Modeling Non-Point Pollution and Erosion Into Gulf Coast Bays and Marshes

Greg Easson, Lynn Francis and Justin Janaskie
The University of Mississippi Geoinformatics Center


Evaluate model performance using better precipitation data for the Nonpoint Source Pollution and Erosion Comparison Tool (N-SPECT) to generate outputs that are more accurate.

Project Overview

Non-point source pollution is a major contributor to the decline in water quality in coastal areas. This type of erosion cannot be traced to a single point outlet, but rather to an area. In the rapidly developing coastal areas the source of the pollution may come from development and land clearing, deforestation, agriculture, lawn fertilizers and farm practices. NOAA’s GIS based spatially distributed Nonpoint Source Pollution and Erosion Comparison Tool (N-SPECT) model was designed to compare the effects of different land cover and land use practices on pollutant yields.

N-SPECT helps coastal managers and decision makers predict potential water quality impacts from non-point sources by predicting surface flow. Users must enter information about their area of interest such as a land use/land cover grid, digital elevation model, precipitation info, and a gridded soil map. The model uses variations of the Universal Soil Loss Equation (USLE) to predict surface runoff. Land cover change scenarios such as forest clearing or potential development may be simulated to predict the effect these changes may have.

Figure 1: Hurricane Georges rainfall accumulation.

Figure 1: Hurricane Georges rainfall accumulation.

Precipitation is a very important model input and currently the model uses data derived from point estimates or modeled from local climate and rainfall data. In this project, the University of Mississippi will work with NOAA-CSC to integrate existing and next generation precipitation data streams into N-SPECT for testing on two estuaries in the Gulf of Mexico. The two estuaries will be St. Louis Bay and the Mississippi Sound at Pascagoula. Well-documented rainfall events such as tropical storms or hurricanes will be used for comparison.

Figure 2: Data input for the N-SPECT model.

Figure 2: Data input for the N-SPECT model.

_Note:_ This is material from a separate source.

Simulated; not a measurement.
{"formula": "SrGa2Ge2", "space_group": "Pnma", "property": "electric field gradients and quadrupole couplings", "method": {"name": "r²SCAN", "program": "dft", "known_error": "In our tests on 74 crystals, 83 quadrupole couplings of various elements lay typically 10% from the measured ones, and within 25% four times in five, though small ones can be far off."}, "notes": ["The gradients are for atoms at rest. Vzz is the tensor's principal value of largest size. A coupling is the size of eQVzz/h, for the isotope's tabulated quadrupole moment Q (Stone, IAEA, INDC(NDS)-0833, 2021). A site's number counts its element's sites in the structure's order."], "caution": "Some of these results are doubtful; see the notes after them.", "values": {"sites": {"Sr": {"Vzz_1e21_V_per_m2": -1.59, "asymmetry": 0.85, "isotope": "87Sr", "quadrupole_coupling_size_MHz": 11.7, "highest_NQR_line_MHz": 1.84}, "Ga1": {"Vzz_1e21_V_per_m2": 3.74, "asymmetry": 0.14, "Vzz_axis": "at 89° to its shortest bond (to Ge)", "isotope": "69Ga", "quadrupole_coupling_size_MHz": 15.4, "highest_NQR_line_MHz": 7.75}, "Ga2": {"Vzz_1e21_V_per_m2": -1.58, "asymmetry": 0.41, "Vzz_axis": "at 42° to its shortest bond (to Ge)", "isotope": "69Ga", "quadrupole_coupling_size_MHz": 6.55, "highest_NQR_line_MHz": 3.36}, "Ge1": {"Vzz_1e21_V_per_m2": 1.99, "asymmetry": 0.7, "isotope": "73Ge", "quadrupole_coupling_size_MHz": 9.43, "highest_NQR_line_MHz": 1.51}, "Ge2": {"Vzz_1e21_V_per_m2": -0.65, "asymmetry": 0.09, "isotope": "73Ge", "quadrupole_coupling_size_MHz": 3.07, "highest_NQR_line_MHz": 0.511}}}, "structure": {"cell": {"a": 10.046, "b": 4.248, "c": 10.746}, "sites": [["Sr", "4c", 0.2494, 0.25, 0.1716], ["Ga", "4c", 0.0427, 0.25, 0.8715], ["Ga", "4c", 0.1121, 0.25, 0.4494], ["Ge", "4c", 0.3617, 0.25, 0.4582], ["Ge", "4c", 0.4734, 0.25, 0.8493]], "relaxed_in": "r²SCAN", "starting_structure": "a calculated one from the Alexandria database"}, "ground_state": {"method": "r²SCAN", "program": "dft", "energy_above_hull_meV_per_atom": 20, "magnetic_order": "none"}, "notes_on_the_results": {"notes": ["By Löwdin's projections, Ga1's p orbital along the axis of Vzz holds 0.67 electrons, and the two across it 0.69 each on average; Ga2's p orbital along the axis of Vzz holds 0.73 electrons, and the two across it 0.66 each on average. These counts move charge from anions to cations, so they compare only between sites with like neighbours, and to about 0.03 electron. In our tests an imbalance of under 0.2 electron followed the gradient poorly.", "At Sr, Ge1 and Ge2, a coarser mesh of k-points may change the gradient by up to a quarter, or by 0.04 × 10²¹ V/m² where it is small.", "Where the asymmetry is near 1, Vzz's sign and axis say little."]}, "run_times": {"this_property": ["r²SCAN single point with electric field gradients, 2 runs (20 atoms): 14 s (216 k-points) and 18 s (440 k-points) on 16 vCPUs (AMD EPYC).", "r²SCAN single point (20 atoms, 216 k-points): 23 s on 16 vCPUs (AMD EPYC).", "Together these used 15 vCPU-minutes."]}}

NASA’s Global Precipitation Measurement Mission (GPM) planned for launch in 2013 may improve coastal water quality decisions by replacing the coarse resolution (4 km X 4 km) gridded data, derived from point sources, used in the N-SPECT model with much higher resolution (250 m and 500 m) gridded, georeferenced continuous precipitation measurements. The GMI sensor on GPM will provide improved spatial resolution compared to the TMI sensor on NASA’ s Tropical Rainfall Measuring Mission (TRMM) which was launched in 1997 jointly by NASA and the Japan Aerospace Exploration Agency (JAXA). The TRMM mission has been providing precipitation data operationally since 1998 and is the only precipitation radar currently in orbit providing an alternative for comparisons of rainfall measurement in N-SPECT.

Expected Impacts

This project will compare N-SPECT results from traditional sources with simulated GPM sources derived from TRMM data and is expected to generate more accurate data outputs from the model with the increased resolutions.